Your radio station should have an engineer or technician to help you with this stuff…
What kind of recording system does the station normally use to play pre-recorded “spots” or PSA’s?
Thank you. If I were at all astute, I wouldn’t need to ask. But are you saying that if I burn the WAV files to a CD on the audio setting, the music should play on a regular CD player? Does the CD burner automatically convert the file from WAV to something else, and to what?
An audio CD has the same basic underlying PCM format as WAV. A 16-bit, 44.1klHz, stereo WAV file can be copied losslessly back-and-forth between audio CD and WAV.
Just for my understanding, which results in more loss: converting an mp3 to WAV and back to mp3, or editing and saving the original mp3?
When you edit an MP3 in Audacity (or any regular audio editor) it has to be decompressed. If you re-save as MP3, you are going through a 2nd lossy compression step. (There are special-purpose MP3 editors such as mp3directCut that can do some limited editing without decompressing.)
Another case of conflicting advise: Does saving an mp3 file at a higher kbps rate than the original cause distortion?
No. It’s probably “safest” to use a higher bitrate. There is (theoretical) damage done every time you compress. It’s not quite this simple, but basically at higher bitrates you have bigger files because less data is being “thrown” away. (BTW - AAC was designed to have minimal damage from re-compression.)
I have been given conflicting info on what formats will play on an audio CD player.
As Gale says, CD is a very specific format. However, some CD players in cars can play MP3 or WMA etc., and most DVD players can play various formats in addition to regular CDs and DVDs (most DVD players can play MP3).

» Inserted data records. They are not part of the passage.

First-principles data

Compound	Functional	Remark	Share of In atoms with coordination number 4 [%]	Share of In atoms with coordination number 5 [%]	Share of In atoms with coordination number 6 [%]	Share of In atoms with coordination number 7 [%]
amorphous In_3Al_1Zn_2O_x	DFT (r2SCAN)	a learned potential made the glass; not checked against measurements	3	47	48	2
amorphous In_4Ga_2Zn_3O_x	DFT (r2SCAN)	a learned potential made the glass	6	47	47	1
amorphous InGaZnO4 (cooled at 3 K/ps)	DFT (r2SCAN)	a learned potential made the glass	3	41	54	2
amorphous In_2Ga_1Zn_2O_x	DFT (r2SCAN)	a learned potential made the glass	7	46	46	1
amorphous indium zinc oxide with In:Zn = 1:2	DFT (r2SCAN)	a learned potential made the glass	3	45	51	1
amorphous indium magnesium oxide with In:Mg = 5:1	DFT (r2SCAN)	a learned potential made the glass; not checked against measurements	3	41	56	1
amorphous indium zinc oxide with In:Zn = 2:1	DFT (r2SCAN)	a learned potential made the glass	4	44	51	0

crystal  space group  case  theory  remark  result
A15 Nb₃Si  -  -  r2SCAN  -  highest phonon energy 35 meV
Mg₂CdSeS₂  Cmc2₁  conduction electrons  HSE06 + spin-orbit coupling  -  Seebeck coefficient at 600 K (doping 1e+18 per cm³) -399 μV/K; Seebeck coefficient at 600 K (doping 1e+19 per cm³) -209 μV/K; Seebeck coefficient at 600 K (doping 1e+20 per cm³) -68 μV/K
La₄N₂Te₂S  C2/m  -  HSE06 + spin-orbit coupling  -  undoped carriers of each sign (600 K) 2e+15 per cm³; undoped carriers of each sign (900 K) 1.4e+17 per cm³
Nd₃AgSiSe₇  P6₃  -  r²SCAN+rVV10  -  mean phonon frequency (Ag) 106 cm-1; mean phonon frequency (Nd) 102 cm-1; mean phonon frequency (Si) 366 cm-1; mean phonon frequency (Se) 146 cm-1
PbTe₂  Pa-3  -  r²SCAN+rVV10  -  highest phonon frequency 183 cm-1; mean phonon frequency 76 cm-1; Debye temperature of the mean phonon frequency 146 K; widest phonon gap 73 cm-1; zero point energy 14.1 meV/atom; isochoric specific heat at 298 K 0.159 J/(g K)
ZnIn₂Te₂S₂  P1  -  r²SCAN and r²SCAN+rVV10  signs depend on the cell's orientation  Pockels coefficient (r61) -0.47 pm/V; Pockels coefficient (r31) 0.37 pm/V; Pockels coefficient (r13) 0.30 pm/V; Pockels coefficient (r51) 0.19 pm/V; Pockels coefficient (r62) 0.15 pm/V; Pockels coefficient (r21) 0.04 pm/V
Ca(HSeO₃)₂·H₂O  P-1  -  r2SCAN  without LO-TO splitting  highest zone-center phonon 3472 cm-1
BaLaAuSe₂S  Cmcm  p-type carriers  r²SCAN + spin-orbit coupling  -  Seebeck coefficient at 300 K (doping 1e+18 per cm³) 448 μV/K; Seebeck coefficient at 300 K (doping 1e+19 per cm³) 257 μV/K; Seebeck coefficient at 300 K (doping 1e+20 per cm³) 110 μV/K; Seebeck coefficient at 300 K (doping 1e+21 per cm³) 60 μV/K
BaCaCrF₇  P2/c  at 300 K  r²SCAN+U  -  frequency below which heat is carried (50%) 45 cm-1; frequency below which heat is carried (90%) 209 cm-1
SrYCuS₃  Cmcm  -  r2SCAN  has imaginary modes  most imaginary phonon frequency -26 cm-1; highest phonon frequency 321 cm-1; highest longitudinal phonon frequency at gamma 321 cm-1
Ge5TeSe4  C2/m  -  HSE06 + spin-orbit coupling  -  undoped conductivity over relaxation time (best conducting, 300 K) 0.0033 ×10¹⁸ per Ω m s; undoped conductivity over relaxation time (best conducting, 600 K) 0.27 ×10¹⁸ per Ω m s; undoped conductivity over relaxation time (best conducting, 900 K) 1.7 ×10¹⁸ per Ω m s; undoped conductivity over relaxation time (second, 300 K) 0.0028 ×10¹⁸ per Ω m s; undoped conductivity over relaxation time (second, 600 K) 0.24 ×10¹⁸ per Ω m s; undoped conductivity over relaxation time (second, 900 K) 1.4 ×10¹⁸ per Ω m s
Sm₃MnAlS₇  P6₃  at 300 K  r2SCAN  -  frequency below which heat is carried (50%) 36 cm-1; frequency below which heat is carried (90%) 74 cm-1
Ba₄CaCu₂O₆(CO₃)  Amm2  -  r2SCAN  Its Cu is formally divalent, but has no moment here. Opposed spins weren't tried, and may lie lower and have a far wider gap, so this state and its values may be false  largest longitudinal e 0.17 C/m²; largest longitudinal d 0.8 pC/N; largest shear d 0.2 pC/N; size of hydrostatic d 2.0 pC/N; largest longitudinal g 5.6 mV m/N; largest thickness coupling k2 0.1 %
Ca₂CuF₆  Cmce  -  HSE06  -  electronic permittivity 2.21; refractive index 1.49; birefringence 0.018; reflectance below the gap 0.038; electronic polarisability 7.94 Å³ per formula unit
Ag₂AlSbS₄  P1  -  r2SCAN  signs depend on the cell's orientation  piezoelectric strain coefficient (d21) 21.3 pC/N; piezoelectric strain coefficient (d22) -24.7 pC/N; piezoelectric strain coefficient (d23) 1.1 pC/N; piezoelectric strain coefficient (d24) -13.3 pC/N; piezoelectric strain coefficient (d25) -15.5 pC/N; piezoelectric strain coefficient (d26) -29.1 pC/N
MgRuSbO₆  P4₂nm  at 600 K  r2SCAN  -  frequency below which heat is carried (50%) 80 cm-1; frequency below which heat is carried (90%) 193 cm-1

A USB port for a flash drive on a CD player is something special and you have to check the owner’s manual.
I’m a non-technical volunteer broadcaster on community radio. I was using mp3 on flash drives to play music on my radio shows, using the flash outlets on the audio CD players. I learned about how much quality loss there was in conversions by the time my audio got on the air
High quality (high bitrate) MP3 can sound identical to the uncompressed original, although “best practice” is to use a lossless source. For Internet radio the audio is likely to go through further lossy-compression, and it’s best to minimize the number of times the audio is lossy-compressed.
There are lossless compression formats such as FLAC & ALAC that can easily be tagged (with artist/album/title/artwork), but these formats are not as widely supported as WAV/MP3/AAC, and you’d need a format your radio station can easily play.
But WAV files cannot be played from flash dirves by the CD players, so I was advised to burn the files to CDs so they will play.
If the CD player can play MP3s, from a flash drive, I’m surprised it can’t play WAV. But, you’ll have to check the owner’s manual.
Another problem has been that files burned to CD will not read out the titles
If you play a CD on a computer, the player software usually takes a “fingerprint” of the CD and goes online to find the album/artist/title/artwork. Of course, if you have a homemade CD it will not be in the CDDB or Gracenote databases. (CD-TEXT is not universal.)